The son of the family tried to set the garden shed alight but was caught in the act and went off for a spell of juvenile detention.

The loss of her only son inflamed the female even further; their house was next door to the local convenience store and she took to watching from her front room window and pouncing like some malevolent trapdoor spider on anyone that she felt might have reported her son to the police.

Jenny and her husband stuck to the safety of supermarket shopping.

The end of summer was welcomed as a respite from the karaoke parties and nocturnal nastiness, but the return of the prodigal son caused an unwitting end to the hostilities anyway. The police kept him under surveillance once he came home and within a very short time the house was successfully raided for drugs and stolen goods.

The neighbourhood had been under the impression that the horrendous family had bought the house years before and that was why they behaved in such a proprietorial way.
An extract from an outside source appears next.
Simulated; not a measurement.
{"formula": "Zr3Co2", "space_group": "Immm", "property": "altermagnetism and spin splitting", "method": {"name": "r²SCAN", "program": "dft", "known_error": "Its classing of a given order agreed with a second analysis for all 137 antiferromagnets in our tests, so it is as sure as the calculated order and structure."}, "notes": ["The remaining notes are on the crystal's structure and ground state.", "r²SCAN puts the magnetic metals Cr, Fe and Co too low in energy beside many of their compounds, so one that has been made can seem unstable, most of all where that element is among its competing phases."], "caution": "The crystal's structure or ground state is in some doubt; see the notes after the results.", "values": {"is_altermagnet": false, "largest_spin_moment_within_a_sphere_μB": 0.2}, "structure": {"cell": {"a": 3.89, "b": 5.474, "c": 8.229}, "sites": [["Zr", "2a", 0, 0, 0], ["Zr", "4j", 0.5, 0, 0.3015], ["Co", "4h", 0, 0.2221, 0.5]], "relaxed_in": "r²SCAN", "starting_structure": "a calculated one from the Alexandria database"}, "ground_state": {"method": "r²SCAN", "program": "dft", "energy_above_hull_meV_per_atom": 141, "magnetic_order": "antiferromagnetic", "kind_of_order_is_decided_in_this_method": false}, "notes_on_the_results": {"notes": ["In the calculated order, spins are parallel out to 3.89 Å, and opposed in all of the Co–Co pairs at 4.56 Å and in none at 4.59 Å. The real crystal's pattern can be another.", "It isn't an altermagnet, since a translation takes one spin's atoms to the other's, which makes the two spins' bands the same at every k-point. None of the orders that were searched is one.", "The remaining notes are on the crystal's structure and ground state.", "The magnetic order is undecided, since the lowest states are too close to rank with confidence. DFT often gives a metal weak moments that the real one lacks, so this one's may not be real."]}}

Not so. They were  council tenants and the housing department were gleeful at having finally found a solid reason to evict them.

Some of the neighbours came out to watch on the day of the eviction; arms folded and grim smiles as the bailiffs changed the locks and two of the older males were arrested for assaulting a female police officer. This was before the age of ASBOs but the evicted tenants were left under no illusions about what might happen – legally or illegally – if they returned to the property.

When the summer came round again, being able to sit out in the garden was something Jenny had looked forward to but the damage had been done and she never felt that she could relax there again.

It was a relief when they had to move North for her husband’s work.

The little house was rented to a young couple with a child who treated it with a complete lack of care and respect. When their tenancy came to an end, the house was put on the market and managed by the most inept bunch of estate agents going.

Miles away, in a rented house herself, Jenny received a phone call to say that the house had been broken into. The estate agent had left the back door keys in the kitchen drawer and as a consequence the burglars had been able remove the fridge freezer and the washing machine – both of which had been wedding presents just a few years before. They tried to remove the boiler too but failed and the estate agent had to foot the repair bill.

Jenny and her husband sold the house eventually and after a few trips South to visit family, they stopped feeling the need to drive past their old home.